About this task - Below are some records. Return exactly the lines from the one with "With r2SCAN meta-GGA, we" to the one with "- blue gold", and nothing else.

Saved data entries
crystal, space group, method, atomic volume [Å3/atom], measured
MgZn2-type ThTc2, -, r²SCAN, 19, -
SiIF5, Cm, r²SCAN+D4, 19, -
monoclinic double perovskite Sr2MnTeO6, -, r²SCAN+U, 13, -
iron tantalum oxide Fe3TaO6, "P1, No. 1", r²SCAN+U, 11, -
rubidium thallium selenide Rb2Tl2Se5, "C2/c, No. 15", r²SCAN+rVV10, 35, -
BOF, "Pna21, No. 33", r²SCAN+D4, 12, -
rubidium iron oxide RbFeO2, "P63/mmc, No. 194", r²SCAN, 19, "RbFeO2 (Pbca): volume 16.86 Å³/atom (298 K, diffraction)"
CuMnSbSe4, "P222, No. 16", r²SCAN, 26, -
SrGeN2, I-42d, r²SCAN, 14, -
cesium iridium bromide Cs2IrBr6, "Fm-3m, No. 225", r²SCAN+rVV10, 32, -
TlAgS2, Pna21, r²SCAN+rVV10, 25, -
CsAlSiO4, "P63, No. 173", r²SCAN+rVV10, 16, CsAlSiO4 (Pna21): volume 16.22 Å³/atom (diffraction)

Calculations on Cl (space group Cmce) (+0.75% uniaxial strain along [100]) with rev-vdW-DF2 yield an atomic volume of 25.7 Å3/atom. Experiment gives unstrained Cl (Cmce) a volume of 29.05 Å³/atom (diffraction).

Calculations on RbBrCl2 (space group R-3m, no. 166) (biaxial ε_∥ = +2%, (0001) plane) with DFT-PBEsol yield a m_e* of 0.95 m_e.

Calculations on LaNiSb2 (space group P4/nmm) with MACE-MPA-0 (machine-learned potential) yield an atomic volume of 25.0 Å3/atom.

With PET-OMAD-S+D3(BJ) (machine-learned potential), we obtain for massicot (PbO) (0.5 GPa) an atomic volume of 17.4 Å3/atom. As measured, PbO (Pbcm) at ambient pressure has a volume of 19.30 Å³/atom (diffraction).

Calculations on CaInZnSi2 (space group I-4m2, no. 119) with mBEEF yield an atomic volume of 20.9 Å3/atom.

With mBJ, we obtain for chalcopyrite ZnSiAs2 a theoretical E_g^dir of 1.805 eV. As measured, it has a smallest direct gap of 2.12 eV (300 K, reflectance spectra).

Calculations on Mn2Fe3Al3 (space group Pmmm, no. 47) with PBEsol+DMFT yield a largest screened d-shell local moment in the paramagnetic phase of 2.657 Bohr magnetons and an instantaneous d-shell moment (maximum over sites) of 3.041 Bohr magnetons.

Calculations on KNaSrCaI6 (space group R3, no. 146) with MACE-MPA-0 (machine-learned potential) yield a G_H of 5.14 GPa, a VRH-averaged elastic modulus E of 13.77 GPa, a C11 of 20.42 GPa, a C12 of 10.72 GPa, a C13 of 11.67 GPa and a C33 of 19.18 GPa.

With DFT-PBEsol, we obtain for Pd8Sn3 (space group C2/m, no. 12) a calculated density of 11.46 g/cc, an average nearest-neighbor distance of 2.735 Å, a unit-cell edge length a of 8.531 Å, a b lattice parameter of 4.041 Å, a cell length c of 10.64 Å and a cell angle beta (conventional cell) of 107.4 degrees.

With DFT-r2SCAN, we obtain for In5Ga3As8 (space group C2/m, no. 12) an incompressibility of 74 GPa.

Calculations on MnFe (space group P-3m1, no. 164) with DFT-HSE06 yield a theoretical band gap of 0.00 eV.

Calculations on Sr2CuN2O8 (space group C2/m) with HLE17 yield a max. atomic spin moment m_s of 0.515 Bohr magnetons.

Calculations on Cs2PtF6 (space group Fm-3m, no. 225) (in the unit cell of Cs2NiF6) with DFT-r2SCAN yield a m_e* of 2.50 m_e.

With PET-OMAD-S (machine-learned potential), we obtain for GaAl2N3 (space group Amm2, no. 38) an atomic volume of 10.2 Å3/atom.

Calculations on CaZrP2O8 (space group C2/m, no. 12) with DFT-HSE06 yield an average nearest-neighbor distance at the 6-coordinate Ca site of 2.460 Å.

Calculations on As2SeSBr2 (space group Pm, no. 6) with DD-r2SCANH yield a theoretical band gap of 1.85 eV.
Simulation summary

Formula & Space group & Theory & Result \\
\hline
ZrSnS$_{3}$Se & Imm2 & HSE & calculated widest band gap in the vicinity of the Fermi level 0.740 eV; calculated ε(lowest unoccupied) − ε(highest occupied) 0.740 eV \\
Rh$_{2}$Al$_{3}$In$_{3}$ & Pmc2$_{1}$ & optPBE-vdW & average DOS within approximately ±0.4 eV of the Fermi level 0.384 states/eV per atom; enthalpy of mixing ΔH$_{mix}$ from the Pnma end members RhIn$_{3}$ and RhAl$_{3}$ 57.54 meV/atom \\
Calculated properties

We ran rev-vdW-DF2 on HiPr-amd adsorbed on Cu(111) (HiPr-amd: N,N'-diisopropylacetamidine) (remark: this method missed its lab check) and found that its adsorption energy (negative values indicate binding) is -1.07 eV and its formation energy referenced to gas-phase CH₄, NH₃ and H₂ is 5.62 eV.
We ran RPBE-D3//r²SCAN+rVV10 on EtSH adsorbed on Si(111), with one CH3 on each top Si atom (coverage 0.87 × 10¹⁴ cm⁻², molecular state) (remark: not checked against measurements) and found that its E_ads (negative for stable adsorption) is -0.26 eV.
When atomic F adsorbed on 4H-SiC(0001), with one OH on each top Si atom (coverage 1.02 per nm²) is calculated with r²SCAN+rVV10 (remark: not checked against measurements; a self-trapped state could be lower; the gap nearly closes, so it's sensitive to the cell and method; an idealized termination), the E_ads (negative for stable adsorption) is -1.81 eV and the energy of adsorption from half an isolated F₂ molecule is -0.95 eV.
We ran r²SCAN+rVV10 on AlMe2(OiPr) adsorbed on bare W(110) (coverage 0.88 per nm², intact) (remark: this method missed its lab check; counts from the monomer, though the vapour can be largely dimers; at best metastable, as a reacted form is lower in r2SCAN+rVV10) and found that its E_ads (negative for stable adsorption) is -2.99 eV.
When HfCl₄/fluorinated w-ZnO(10-10) (11.9 F nm⁻²) (coverage 0.75 × 10¹⁴ cm⁻², molecular state) is calculated with RPA+rSE@PBEsol//r²SCAN+rVV10 (remark: not checked against measurements; the surface is metastable, as it has a lower form; at best metastable, as a reacted form is lower in r2SCAN+rVV10; a bond of the surface opens), the E_ads (negative for stable adsorption) is -2.50 eV.
When CF2 adsorbed on α-cristobalite SiO2(101) with 4.9 single silanols per nm² (coverage 0.61 per nm², intact) is calculated with ωB97M-V//r²SCAN+rVV10 (remark: the same calculation in r2SCAN+rVV10 missed its lab check; at best metastable, as a reacted form is lower in r2SCAN+rVV10), the E_ads (negative for stable adsorption) is -0.35 eV.
We ran RPBE//rev-vdW-DF2 on TiCl₃* on Si-terminated TiSi₂(021) (C49 phase, cell with a < c < b) (remark: the same calculation in rev-vdW-DF2 missed its lab check; the surface itself rearranges) and found that its adsorption energy (negative values indicate binding) is -0.90 eV and its formation energy relative to Ti(s), HCl(g) and H₂(g) is -3.73 eV.
We ran RPA@PBEsol//r²SCAN+rVV10 on pyridine adsorbed on bare α-Al2O3(0001) (coverage 0.73 × 10¹⁴ cm⁻², molecular state) and found that its E_ads (negative for stable adsorption) is -1.89 eV.
When POF₃ on the (0001) surface of ruthenium is calculated with rev-vdW-DF2 (remark: this method missed its lab check; some starts fell apart, so it may be short-lived), the adsorption energy (negative values indicate binding) is -0.94 eV and the formation energy relative to H₂O(g), PH₃(g), HF(g) and H₂(g) is -2.69 eV.
When OH on bare θ-TaN(0001) with an Ta outermost layer (coverage 1.12 × 10¹⁴ cm⁻², molecular state) is calculated with r²SCAN+rVV10 (remark: this method missed its lab check; the surface is metastable, as it has a lower form; at best metastable, as a reacted form is lower in r2SCAN+rVV10), the E_ads (negative for stable adsorption) is -5.70 eV.
When RhCl(CO)2 adsorbed on Rh(111) is calculated with RPBE//rev-vdW-DF2 (remark: the same calculation in rev-vdW-DF2 missed its lab check), the adsorption energy (negative values indicate binding) is -1.92 eV and the formation energy E_f with respect to solid rhodium and gaseous CH₄, H₂O, HCl and H₂ is 2.72 eV.
We ran rev-vdW-DF2//r²SCAN+rVV10 on OH/m-HfO₂(001) (clean surface) (coverage 0.95 × 10¹⁴ cm⁻², molecular state) (remark: not checked against measurements; the surface is metastable, as it has a lower form; a bond of the surface opens) and found that its E_ads (negative for stable adsorption) is -2.67 eV.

| Crystal | Space group | System | Theory | H − H(I-42d) [meV per atom] |
|---|---|---|---|---|
| orthorhombic HgSiN2 | Pna21 | at 2.5 GPa | PET-MAD-S 1.6 (machine-learned potential) | -1.82 |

Calculated properties

With PW91, we obtain for a (110)-oriented surface of orthorhombic InAl₂N₃ [No. 36] (9.8 Å thick) an ionization potential of 5.3 eV.
With r2SCAN meta-GGA, we obtain for a (001)-oriented surface of η-AuSn₄ [No. 68] (13.1 Å thick) (remark: doubtful: it includes the strain energy of another functional's geometry) a surface energy σ of 0.5 J/m2.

Calculated properties

- blue gold (AuIn2): B3LYP elastic modulus C33 60.6 GPa, elastic modulus C44 17.1 GPa, elastic modulus C66 17.1 GPa
- half-Heusler TiNiSn: PBE+D3 elastic modulus C33 242 GPa, elastic modulus C44 70.5 GPa, elastic modulus C66 70.5 GPa
- post-perovskite CaIrO3: RPBE elastic modulus C33 305 GPa, elastic modulus C44 49.4 GPa, elastic modulus C66 57.4 GPa
- cubic TlMnCl3: PBE0 elastic modulus C33 61.3 GPa, elastic modulus C44 16.2 GPa, elastic modulus C66 16.2 GPa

Exercise result -
With r2SCAN meta-GGA, we obtain for a (001)-oriented surface of η-AuSn₄ [No. 68] (13.1 Å thick) (remark: doubtful: it includes the strain energy of another functional's geometry) a surface energy σ of 0.5 J/m2.

Calculated properties

- blue gold (AuIn2): B3LYP elastic modulus C33 60.6 GPa, elastic modulus C44 17.1 GPa, elastic modulus C66 17.1 GPa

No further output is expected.